On the geometry of metric measure spaces. II
TL;DR: In this article, a curvature-dimension condition CD(K, N) for metric measure spaces is introduced, which is more restrictive than the curvature bound for Riemannian manifolds.
Abstract: We introduce a curvature-dimension condition CD (K, N) for metric measure spaces. It is more restrictive than the curvature bound
$\underline{{{\text{Curv}}}} {\left( {M,{\text{d}},m} \right)} > K$
(introduced in [Sturm K-T (2006) On the geometry of metric measure spaces. I. Acta Math 196:65–131]) which is recovered as the borderline case CD(K, ∞). The additional real parameter N plays the role of a generalized upper bound for the dimension.

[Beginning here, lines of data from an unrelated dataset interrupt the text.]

Tetragonal Sc3MgGa2 from first principles

Sc3MgGa2 was derived from Sc3ZnGa2 (P4/mmm) by replacing Zn by Mg.

Structure relaxed by r2SCAN in a DFT program. Relaxed separately: the hybrid HSE06, PBEsol and the machine-learned potential PET-OMAD-S.

Computing times, on virtual CPUs of a shared Intel Xeon server
Method | k-points | One run
r2SCAN | 12×12×4 | 85 s on 1 CPU
PBEsol | 12×12×4 | 56 s on 1 CPU
r2SCAN+D3(BJ) | 12×12×4 | 55 s on 1 CPU
HSEsol | 10×10×3 | 66 s on 4 CPUs
HSE06 | 10×10×3 | 80 s on 4 CPUs
PET-OMAD-S | n/a | under 1 s on 1 CPU
One run is the wall time to compute the 6-atom cell from scratch, at fixed geometry with those k-points, plus any analysis of its bands, orbitals and charges, which differs between methods.

HSE06 tends to make a metal's bands too wide and its moments too large, so a GGA is often nearer to measurement. The density of states is a broadened average over interpolated bands, and can be 20% or more from the value at the Fermi level itself.

Property | r2SCAN | HSE06 | PBEsol | PET-OMAD-S
Formation energy (eV/atom) | −0.471 | −0.460 | −0.452 | −0.452
Volume per atom (Å³) | 19.95 | 20.02 | 19.43 | 19.54
Bulk modulus (GPa) | n/a | 70 | 70 | 63
Density of states at E_F (states/eV per atom) | 0.58 | 0.43 | 0.65 | n/a
Shear modulus (GPa) | n/a | n/a | 37 | 33
Highest phonon at Γ (cm⁻¹) | 273 | 270 | 270 | 259

It has no band gap in r2SCAN, and the states at the Fermi level are mainly Sc d. It has none in HSEsol or HSE06 either.

At 0 K, r2SCAN finds no imaginary vibration at the zone centre.

{"space_group": "P4/mmm (No. 123)", "abc_angstrom": [3.426, 3.426, 10.198], "angles": [90, 90, 90], "sites": [["Sc", "1a", 0, 0, 0], ["Sc", "2g", 0, 0, 0.3166], ["Mg", "1d", 0.5, 0.5, 0.5], ["Ga", "2h", 0.5, 0.5, 0.1636]]}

Y2MnIr2Al9 (Cmcm)

The starting structure is that of Y2Ir3Al9 (Cmcm), with the Ir on one of its sites replaced by Mn.

VASP relaxed the atoms and the lattice in PBE, with PBE PAW potentials (Al, Mn_pv, Y_sv, Ir), a 520 eV cutoff, Gaussian smearing of 0.1 eV and 4×4×3 k-points along the computed cell's own vectors. The spins are collinear and spin–orbit coupling is left out, so no moment has an orbital part. An atom's moment is the part within a sphere round it, so the atoms' moments needn't add up to the cell's. In a test, such moments on V to Ni lay typically 0.2 to 0.4 μB from measured ordered moments. In a test, a search of spin orders like the one below ended with antiparallel spins for three in four known antiferromagnets, and with parallel ones for seven in eight ferromagnets.

Computing times, on virtual CPUs of a shared Intel Xeon server
Method | k-points | Work | Runs | Total CPU time
PBE (VASP) | 4×4×3 | 1 cell of 28 atoms, relaxed | 4 | 2.6 h
A total includes any relaxation, mostly from another method's geometry, and further runs for band edges, spin states, other properties or references, whose cells and meshes can differ.

The PBE formation energy is against the pure elements, each relaxed by the same method, and has no fitted corrections. In a test on known compounds, such values lay typically 0.05 eV per atom from measured enthalpies, and over 0.18 in one case of ten. It doesn't show whether the crystal is stable against other compounds.

The crystal is orthorhombic, Cmcm (No. 63), with a = 12.955 Å, b = 7.672 Å, c = 9.489 Å. These and the sites are of the conventional cell, and the computed one has 28 atoms.

Element | Site | Position | Spin moment in PBE (μB)
Al | 4c | 0, 0.1288, 1/4 | −0.02
Al | 16h | 0.1662, 0.1699, 0.0742 | −0.01
Al | 8f | 0, 0.6671, 0.0481 | 0.00
Al | 8g | 0.1058, 0.4452, 1/4 | 0.01
Mn | 4a | 0, 0, 0 | 2.32
Y | 8g | 0.3402, 0.3359, 1/4 | −0.03
Ir | 8e | 0.3273, 0, 0 | 0.02

Net spin moment of the 28-atom cell: PBE gives 4.84 μB
Formation energy: PBE gives −0.689 eV/atom
Volume: PBE gives 16.84 Å³ per atom

In PBE the state given has parallel spins, and no gap or one of under 0.1 eV. Its spins started with sizes of 4 μB on Mn. The crystal was first relaxed from a start with parallel spins, and one other pattern of signs was then tried at that geometry. The first state is the one given. The other had antiparallel spins that cancel, and lay 69 meV per atom of Mn above it. An order that wasn't tried may lie lower. The relaxation kept the symmetry of the atoms and their starting spins. Any distortions of under 0.02 Å were then averaged out.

Cs4MgP2 (R-3m)

Cs4MgP2 was built from Cs4BeAs2 (R-3m; itself a constructed crystal) by replacing Be by Mg, then replacing As by P.

Structure relaxed by HSE06 in the program VASP. Also run on that structure: G0W0@r2SCAN (VASP). Relaxed separately: r2SCAN (VASP).

Computing times, on virtual CPUs of a shared Intel Xeon server
Method | k-points | One run
HSE06 (VASP) | 2×2×2 | not given
r2SCAN (VASP) | 5×5×5 | not given
r2SCAN+D3(BJ) (GPAW) | 5×5×5 | 11 min on 4 CPUs
MN15-L (VASP) | 5×5×5 | not given
r2SCANh (VASP) | 3×3×3 | not given
G0W0@r2SCAN (VASP) | 3×3×3 | not given
evGW0@r2SCAN (VASP) | 3×3×3 | not given
One run is the wall time to compute the 7-atom cell from scratch, at fixed geometry with those k-points, plus any analysis of its bands, orbitals and charges, which differs between methods. Semilocal runs correct the energies, forces and stresses of HSE06 (VASP) and r2SCANh (VASP) for a coarse k-mesh, and a single run's time leaves them out.

The G0W0@r2SCAN k-mesh misses a band edge, which was reached by a step of 0.08 eV along the r2SCAN bands. The formation energy's elemental references include orthorhombic P. The HSE06 k-mesh is coarse, which can put its gap about 0.1 eV off.

Method | Band gap (eV) | Formation energy (eV/atom) | Volume per atom (Å³) | Bulk modulus (GPa)
HSE06 | 1.13 | −0.348 | 46.23 | 12
G0W0@r2SCAN | 1.47 | n/a | n/a | n/a
r2SCAN | 0.81 | −0.451 | 46.38 | 13

In HSE06 the gap is indirect; the valence edge is mainly P p; the conduction edge is mainly Cs s and P s. The self-consistent evGW0@r2SCAN in the program VASP gives a band gap of 1.58 eV. MN15-L typically makes a semiconductor's gap 0.5 eV too narrow. MN15-L in the program VASP disagrees on the band gap, giving 0.20 eV. The machine-learned potential PET-OMAD-S+D3(BJ) disagrees on the volume per atom, giving 41.04 Å³.

At 0 K, PBEsol in the program GPAW finds no imaginary vibration at the zone centre.

data_Cs4MgP2
_symmetry_space_group_name_H-M 'R-3m'
_symmetry_Int_Tables_number 166
_cell_length_a 6.277
_cell_length_b 6.277
_cell_length_c 28.452
_cell_angle_alpha 90
_cell_angle_beta 90
_cell_angle_gamma 120
loop_
_atom_site_label
_atom_site_fract_x
_atom_site_fract_y
_atom_site_fract_z
Mg1 0 0 0
P1 0 0 0.0836
Cs1 0 0 0.2087
Cs2 0 0 0.389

Nb3Pt5 (P4/mmm)

This crystal was modelled from V3Pt5 (P4/mmm) by replacing V by Nb.

Structure relaxed by r2SCAN in a DFT program. Relaxed separately: the hybrid HSE06, PBEsol and the machine-learned potential PET-OMat-S.

Computing times, on virtual CPUs of a shared AMD EPYC server
Method | k-points | One run
r2SCAN | 14×14×3 | 76 s on 1 CPU
PBEsol | 14×14×3 | 39 s on 1 CPU
r2SCAN+rVV10 | 14×14×3 | 40 s on 1 CPU
HSE06 | 11×11×3 | 34 s on 8 CPUs
PET-OMat-S | n/a | under 1 s on 1 CPU
PBEsol+DMFT (w2dynamics) | 12×12×2 | not given
One run is the wall time to compute the 8-atom cell from scratch, at fixed geometry with those k-points, plus any analysis of its bands, orbitals and charges, which differs between methods. DMFT's k-points and times are for primitive cells, which can have fewer atoms, and one run covers its bands and all the iterations of its loop.

HSE06 tends to make a metal's bands too wide and its moments too large, so a GGA is often nearer to measurement. The density of states is a broadened average over interpolated bands, and can be 20% or more from the value at the Fermi level itself.

data_Nb3Pt5
_symmetry_space_group_name_H-M 'P4/mmm'
_symmetry_Int_Tables_number 123
_cell_length_a 2.819
_cell_length_b 2.819
_cell_length_c 16.094
_cell_angle_alpha 90
_cell_angle_beta 90
_cell_angle_gamma 90
loop_
_atom_site_label
_atom_site_fract_x
_atom_site_fract_y
_atom_site_fract_z
Nb1 0 0 0
Nb2 0.5 0.5 0.3727
Pt1 0 0 0.5
Pt2 0 0 0.2523
Pt3 0.5 0.5 0.1205

Property | r2SCAN | HSE06 | PBEsol | PET-OMat-S
Formation energy (eV/atom) | −0.657 | −0.713 | −0.626 | −0.584
Volume per atom (Å³) | 15.98 | 15.77 | 15.66 | 16.30
Bulk modulus (GPa) | 241 | n/a | 255 | 216
Density of states at E_F (states/eV per atom) | 0.62 | 0.46 | 0.64 | n/a
Shear modulus (GPa) | 105 | n/a | 115 | 94
Debye temperature from elasticity (K) | 336 | n/a | 350 | 319
Highest phonon at Γ (cm⁻¹) | n/a | n/a | 248 | 217

It has no band gap in r2SCAN, and the states at the Fermi level are mainly Pt d and Nb d. It has none in HSE06 either. Dynamical mean-field theory (PBEsol+DMFT in w2dynamics; U = 3 eV and J = 0.48 eV on Nb d) describes the paramagnet at 600 K. Such results depend on U and J. The paramagnet is a Fermi liquid. It has a mass enhancement of 1.1 and no large unscreened d moment.

At 0 K, PBEsol finds no imaginary vibration at the zone centre.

KGe6 (Cmcm)

This crystal was derived from NaSi6 (Cmcm) by replacing Si by Ge, then replacing Na by K.

r2SCAN: meta-GGA DFT (our DFT code), gave the structure
PET-OMat-S: machine-learned potential, relaxed for itself

Computing times, on virtual CPUs of a shared AMD EPYC server
Method | k-points | One run
r2SCAN (our DFT code) | 9×9×3 | 91 s on 2 CPUs
r2SCAN (GPAW) | 9×9×3 | not given
r2SCAN (VASP) | 9×9×3 | not given
r2SCAN (our DFT code, second run) | 9×9×3 | 51 s on 2 CPUs
HISS (our DFT code) | 9×9×3 | 75 s on 16 CPUs
HSE06 (our DFT code) | 9×9×3 | 51 s on 16 CPUs
PET-OMat-S | n/a | under 1 s on 1 CPU
One run is the wall time to compute the 14-atom cell from scratch, at fixed geometry with those k-points, plus any analysis of its bands, orbitals and charges, which differs between methods.

The density of states is a broadened average over interpolated bands, and can be 20% or more from the value at the Fermi level itself.

Property | r2SCAN | PET-OMat-S
Formation energy (eV/atom) | −0.032 | −0.054
Volume per atom (Å³) | 23.13 | 24.57
Bulk modulus (GPa) | n/a | 41
Density of states within 0.4 eV of E_F (states/eV per atom) | 0.29 | n/a

It has no band gap in r2SCAN, and the states at the Fermi level are mainly Ge p and Ge s. It has none in HISS or HSE06 either.

At 0 K, PET-OMat-S finds no imaginary vibration in a supercell of 56 atoms.

The crystal is orthorhombic (Cmcm). Its primitive cell in extended XYZ format, in Å:
14
Lattice="2.0614 -5.934 0 2.0614 5.934 0 0 0 13.2376" pbc="T T T"
K 2.061 -3.52 3.309
K 2.061 3.52 9.928
Ge 2.061 -5.075 8.668
Ge 2.061 5.075 4.57
Ge 2.061 5.075 2.049
Ge 2.061 -5.075 11.189
Ge 2.061 -2.873 7.332
Ge 2.061 2.873 5.905
Ge 2.061 2.873 0.713
Ge 2.061 -2.873 12.524
Ge 2.061 -0.308 7.827
Ge 2.061 0.308 5.41
Ge 2.061 0.308 1.208
Ge 2.061 -0.308 12.029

Crystal record: Sr3Mn2O5 (Immm)

Sr3Mn2O5 was derived from Sr3Cu2O5 (Immm; itself a constructed crystal) by replacing Cu by Mn.

How was it computed?
Structure relaxed by r2SCAN in the program VASP. Relaxed separately: PBEsol (VASP) and the machine-learned potential MACE-MPA-0.

Computing times, on virtual CPUs of a shared Intel Xeon server
Method | k-points | One run
r2SCAN (VASP) | 9×9×9 | not given
PBEsol (VASP) | 9×9×9 | not given
SCAN+rVV10 (VASP) | 9×9×9 | not given
HSE06 (VASP) | 5×5×5 | not given
MACE-MPA-0 | n/a | under 1 s on 1 CPU
PBEsol+DMFT (w2dynamics) | 10×10×10 | 16 min on 8 CPUs
One run is the wall time to compute the 10-atom cell from scratch, at fixed geometry with those k-points, plus any analysis of its bands, orbitals and charges, which differs between methods. DMFT's k-points and times are for primitive cells, which can have fewer atoms, and one run covers its bands and all the iterations of its loop.

A machine-learned potential finds that this structure, once disturbed, distorts and gains at least 6 meV per atom. The formation energy's elemental references include antiferromagnetic fcc Mn. The density of states is a broadened average over interpolated bands, and can be 20% or more from the value at the Fermi level itself. The spins were started parallel, and another order may lie lower.

Where are the atoms?
Orthorhombic, Immm (No. 71), with a = 3.572 Å, b = 3.900 Å, c = 20.492 Å
O 2c (0, 0, 1/2), 4i (0, 0, 0.3093), 4j (1/2, 0, 0.0953)
Mn 4i (0, 0, 0.4043)
Sr 2a (0, 0, 0), 4i (0, 0, 0.1860)

What is known of its stability?
At 0 K, MACE-MPA-0 finds no imaginary vibration in a supercell of 40 atoms.

What does the calculation predict?
Property | Method and value
Formation energy (eV/atom) | r2SCAN gives −2.620, PBEsol gives −2.354
Spin moment per atom (μB) | r2SCAN gives 0.69, PBEsol gives 0.67
Volume per atom (Å³) | r2SCAN gives 14.27, PBEsol gives 13.86, MACE-MPA-0 gives 15.47
Bulk modulus (GPa) | MACE-MPA-0 gives 73
Density of states at E_F (states/eV per atom) | r2SCAN gives 0.13, PBEsol gives 0.17

It has no band gap in r2SCAN, and the states at the Fermi level are mainly Mn d. Dynamical mean-field theory (PBEsol+DMFT in w2dynamics; U = 6.8 eV and J = 0.76 eV on Mn d; a static U of 8 eV on O p) describes the paramagnet at 600 K. Such results depend on U and J, and some true Mott insulators stay metals. The paramagnet is a bad metal with frozen moments, and no quasiparticles at the Fermi level. It has unscreened d moments of up to 4.6 μB.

Computed properties of Sb8SeS5Te6 (Cm)

Sb8SeS5Te6 was modelled from Sb4Se3Te3 (R3m; itself made from Sb2Te3 by substitution) by replacing 83.3% of the Se by S in an ordered pattern.

How was it computed?
VASP relaxed the cell in rev-vdW-DF2, with PBE PAW potentials (S, Se, Sb, Te), a 370 eV cutoff, Gaussian smearing of 0.02 eV. That geometry also served for the hybrid HSE06+D3(BJ) (VASP).

Computing times, on virtual CPUs of a shared Intel Xeon server
Method | k-points | One run
rev-vdW-DF2 (VASP) | 5×3×5 | 6.4 min on 12 CPUs
r2SCAN+D3(BJ) (VASP) | 5×3×5 | 10 min on 4 CPUs
HSE06+D3(BJ) (VASP) | 3×2×3 | 11 min on 16 CPUs
One run is the wall time to compute the 20-atom cell from scratch, at fixed geometry with those k-points, plus any analysis of its bands, orbitals and charges, which differs between methods.

Spin-orbit coupling is left out of the properties listed below, though the crystal holds Sb and Te. The formation energy's elemental references include the S8 molecule.

Where are the atoms?
The crystal is monoclinic (Cm). Its primitive cell in POSCAR format:
Sb8SeS5Te6
1.0
-4.1229 0 0
0 -7.1635 0.0075
2.0614 1.1741 19.3441
S Se Sb Te
5 1 8 6
Direct
0.407 0.8006 0.814
0.9075 0.3056 0.8149
0.3407 0.4416 0.6814
0.1632 0.0471 0.3263
0.6642 0.5629 0.3283
0.846 0.9512 0.6921
0.0483 0.3484 0.0965
0.5485 0.8491 0.097
0.2014 0.4081 0.4028
0.6962 0.8966 0.3925
0.309 0.1119 0.6181
0.8041 0.5945 0.6082
0.4414 0.1481 0.8828
0.9411 0.6461 0.8823
0.994 0.9975 0.988
0.4941 0.4971 0.9881
0.0947 0.6955 0.1894
0.595 0.197 0.1899
0.2522 0.7515 0.5044
0.7515 0.2494 0.503

What does the calculation predict?
Property | Method and value
Band gap (eV) | rev-vdW-DF2 gives 0.30, HSE06+D3(BJ) gives 0.61
Formation energy (eV/atom) | rev-vdW-DF2 gives −0.190
Volume per atom (Å³) | rev-vdW-DF2 gives 28.57
Harmonic-mean electron mass (m_e) | rev-vdW-DF2 gives 0.184

In rev-vdW-DF2 the gap is nearly direct in this ordered cell; the valence edge is mainly Te p and S p; the conduction edge is mainly Sb p.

For Riemannian manifolds, CD(K, N) is equivalent to $${\text{Ric}}_{M} {\left( {\xi ,\xi } \right)} > K{\left| \xi \right|}^{2} $$
and dim(M) ⩽ N. The curvature-dimension condition CD(K, N) is stable under convergence. For any triple of real numbers K, N, L the family of normalized metric measure spaces (M, d, m) with CD(K, N) and diameter ⩽ L is compact. Condition CD(K, N) implies sharp version of the Brunn–Minkowski inequality, of the Bishop–Gromov volume comparison theorem and of the Bonnet–Myers theorem. Moreover, it implies the doubling property and local, scale-invariant Poincare inequalities on balls. In particular, it allows to construct canonical Dirichlet forms with Gaussian upper and lower bounds for the corresponding heat kernels.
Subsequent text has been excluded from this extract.